Eifel Star Chain – simple, cheap DIY decorating

As I’m getting ready to move, one of the things I’m trying to do is to make use of my craft supplies so that I neither end up tossing them at the last minute or hauling them around (for some reason, I’m much more satisfied with packing a dress with the rest of my clothes than the pieces all separate, go figure!)

I have a ton of leftover magazines that I had planned to use in other projects, as well as some cardstock that I’ve been slowly working through. I wanted to make some decorations that used these supplies, but that were also simple enough that if they got smushed or torn during the move I wouldn’t be upset.

These are all Eifel Stars, which don’t need any glue (though I did decide to use some – more on that later). I used this tutorial by Goorigami, and it was incredibly easy to follow.

Each star uses 12 squares; for the magazine page stars I used 4″ squares, and for the card stock ones I used 3″ squares. The magazine pages were easier to fold, but were more likely to slip out of place (and when strung together slipped apart completely – I ended up putting dabs of hot glue in the very center and at joints between each piece), while folding the card stock made my fingers ache after a while but also fit together snugly.
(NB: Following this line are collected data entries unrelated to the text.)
When tetragonal In3SbP2 (space group I-4m2, no. 119) is calculated with PBE+D3(BJ) (remark: doubtful: the cell and its end members may not have kept one structure), the energy of mixing from InSb and InP in the F-43m structure is 42.72 meV/atom.

We ran WC on tetragonal In3Sb2P (space group I-4m2, no. 119) (remark: doubtful: it includes the strain energy of another functional's geometry) and found that its energy of mixing from InSb and InP in the F-43m structure is 41.81 meV/atom.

Na₂LiSn (F4̄3m, no. 216) (element: Na) was studied in r2SCAN, where its binding energy of the loosest Na atom equals 0.85 eV, its voltage for the loosest Na atom equals 0.85 V, its volume that the loosest Na atom takes up equals 12.5 Å³ and its change of the cell's net moment with one Na atom removed equals 0.00 μB.

Na₃MgNbO₅ (C2/m, no. 12) (element: Na) was studied in r2SCAN, where its binding energy of the loosest Na atom equals 4.32 eV, its voltage for the loosest Na atom equals 4.32 V, its volume that the loosest Na atom takes up equals -4.1 Å³ and its change of the cell's net moment with one Na atom removed equals 1 μB.

Na3MgSbO5 (C2/m) (element: Na) was studied in r2SCAN, where its binding energy of the loosest Na atom equals 4.21 eV, its voltage for the loosest Na atom equals 4.21 V, its volume that the loosest Na atom takes up equals -4.2 Å³ and its change of the cell's net moment with one Na atom removed equals 1 μB.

{"compound": "Ru2Cu3", "space_group": "R-3m", "system": "-1.5% biaxial strain in the (0001) plane", "method": "PBE", "electronic DOS in a window of about ±0.2 eV centered on the Fermi energy [states/eV per atom]": 0.764}
{"compound": "Ir6TiSi2", "space_group": "P-6", "system": "at 9 GPa", "method": "PBE", "electronic DOS in a window of about ±0.2 eV centered on the Fermi energy [states/eV per atom]": 0.817}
formula  symmetry  case  functional  remark  result
N<sub>2</sub>NbTi  No. 74  -  PBE  -  mean atomic volume 10.2 Å3/atom
Mo<sub>2</sub>NbS<sub>8</sub>Ti  No. 156  (0001)-plane biaxial strain: +2%  PBE+D3(BJ)  -  computed band-gap energy 0.00 eV
Mo<sub>2</sub>NbS<sub>8</sub>W  No. 25  -  optB88-vdW  doubtful: it includes the strain energy of another functional's geometry  E<sub>form</sub> -1.16 eV atom⁻¹
Cu<sub>2</sub>O<sub>4</sub>SiZn  No. 164  -  PBE  -  E<sub>form</sub> -0.99 eV atom⁻¹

{"compound": "RbAgS", "space_group": "I4/mmm, #139", "method": "SevenNet-0+D3(BJ) (machine-learned potential)", "remark": "without LO-TO splitting", "maximum zone-center phonon frequency (no LO-TO splitting) [1/cm]": 334}
{"compound": "Sc2Ga3AlN6", "space_group": "P2/m, #10", "method": "SevenNet-l3i5 (machine-learned potential)", "remark": "without LO-TO splitting", "maximum zone-center phonon frequency (no LO-TO splitting) [1/cm]": 695}
{"compound": "HfTi3Se8", "space_group": "Cm, #8", "method": "GFN1-xTB (tight binding)", "remark": "without LO-TO splitting", "maximum zone-center phonon frequency (no LO-TO splitting) [1/cm]": 276}
{"compound": "TiAl2", "space_group": "Fm-3m", "method": "PBE", "remark": "without LO-TO splitting", "maximum zone-center phonon frequency (no LO-TO splitting) [1/cm]": 315}
{"compound": "CoNi3Cu8", "space_group": "Pm-3m, #221", "method": "SevenNet-0 (machine-learned potential)", "remark": "without LO-TO splitting", "maximum zone-center phonon frequency (no LO-TO splitting) [1/cm]": 280}
{"compound": "Sc2LuAlO6", "space_group": "P-6m2, #187", "method": "MACE-MPA-0+D3(BJ) (machine-learned potential)", "remark": "without LO-TO splitting", "maximum zone-center phonon frequency (no LO-TO splitting) [1/cm]": 782}
{"compound": "Ca3AsSb", "space_group": "Pm-3m, #221", "system": "under uniaxial strain of +2.4% in the [110] direction", "method": "PET-OMat-S (machine-learned potential)", "remark": "without LO-TO splitting", "maximum zone-center phonon frequency (no LO-TO splitting) [1/cm]": 304}
{"compound": "Mg3Zn2O5", "space_group": "R-3m, #166", "method": "MACE-MPA-0 (machine-learned potential)", "remark": "without LO-TO splitting", "maximum zone-center phonon frequency (no LO-TO splitting) [1/cm]": 565}
{"compound": "Ti2PtNiSn2", "space_group": "R3m, #160", "method": "MACE-MPA-0 (machine-learned potential)", "remark": "without LO-TO splitting", "maximum zone-center phonon frequency (no LO-TO splitting) [1/cm]": 240}
{"compound": "ferroelectric LiNbO3", "space_group": "R3c, #161", "system": "-1.5% (0001) biaxial strain", "experiment": "unstrained LiNbO3 (R-3): highest zone-centre phonon = 738 cm⁻¹ (powder, Raman scattering)", "method": "PET-MAD-S 1.6 (machine-learned potential)", "remark": "without LO-TO splitting", "maximum zone-center phonon frequency (no LO-TO splitting) [1/cm]": 869}
{"compound": "MgZnO2", "space_group": "P4mm", "method": "PBEsol", "remark": "without LO-TO splitting", "maximum zone-center phonon frequency (no LO-TO splitting) [1/cm]": 613}
{"compound": "cubic perovskite RbCaF3", "method": "PET-OMat-S (machine-learned potential)", "remark": "without LO-TO splitting", "maximum zone-center phonon frequency (no LO-TO splitting) [1/cm]": 376}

Computed values

At the DFT-PBEsol level, tetragonal NaLiSeO$_{4}$ (I$\bar{4}$) shows a V/N of 15.0 Å³/atom.
According to DFT-HSE06, rhombohedral BaPdInGa (R3m) has a V/N of 27.3 Å³/atom.
According to PET-OMAD-S (machine-learned potential), orthorhombic In$_{2}$Ga$_{2}$N$_{3}$As (Pmm2) (+3.6% biaxial strain in the (010) plane) has a V/N of 16.4 Å³/atom.
According to DFT-r2SCAN, cubic SnS$_{2}$ (Fd$\bar{3}$m) (-3.6% uniaxial strain along [001]) has a V/N of 23.4 Å³/atom.
At the DFT-HSE06 level, tetragonal FeCo$_{2}$AlC (P4/mmm) (+2% biaxial strain in the (100) plane) shows a V/N of 11.1 Å³/atom.
Experiment gives AgAlS2 (P3m1) a volume of 18.14 Å³/atom (diffraction). According to PET-OMat-S (machine-learned potential), trigonal AgAlS$_{2}$ (P3m1) has a V/N of 18.7 Å³/atom.
At the OFR2 level, trigonal ZrSn$_{2}$O$_{6}$ (P$\bar{3}$1m) shows a V/N of 12.2 Å³/atom.
According to optB88-vdW, chalcopyrite GaAlAs2 (I-42d) has a V/N of 23.8 Å³/atom.
According to DFT-r2SCAN, TaNbC2 (Pmmn) has a V/N of 11.2 Å³/atom.
At the rSCAN level, Sr2PtZn (P4/mmm) shows a V/N of 26.8 Å³/atom.
According to DFT-PBEsol, rhombohedral YSc$_{2}$In$_{2}$N$_{5}$ (R$\bar{3}$m) (-2.25% biaxial strain in the (0001) plane) has a V/N of 12.0 Å³/atom.
At the MACE-MPA-0 (machine-learned potential) level, K2RbTeH (P4/mmm, No. 123) shows a V/N of 32.1 Å³/atom.
According to HISS, tetragonal Zr$_{2}$TiSn (P4/mmm) has a V/N of 20.9 Å³/atom.
At the DFT-HSE06 level, rhombohedral SrB$_{2}$SiO$_{6}$ (R$\bar{3}$) shows a V/N of 10.2 Å³/atom.
At the DFT-PBEsol level, tetragonal YZn$_{5}$Sb (P4/mmm) shows a V/N of 19.5 Å³/atom.
At the DFT-HSE06 level, tetragonal MgY$_{2}$Zn (P4/mmm) shows a V/N of 25.5 Å³/atom.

If you decide to use magazine pages, I recommend avoiding text (unless it’s a block of it, so it’s not just one word randomly on your star) and parts of people (creepy!), but I also have a little secret for you: a very, very small part of your 4″ square is actually going to be seen. The parts that are seen in the finished product are in black below.

 I even used a picture that had a person on it, but you never see them when it’s done! Once you fold that bad boy up, you’ll get a single module, then gets attached to others until it becomes a circle. Ta da!

Repeat a few times until there’s a lovely stack of stars, use a little hot glue and some string, and what’s left will be a cute decoration to spruce up a wall. Enjoy!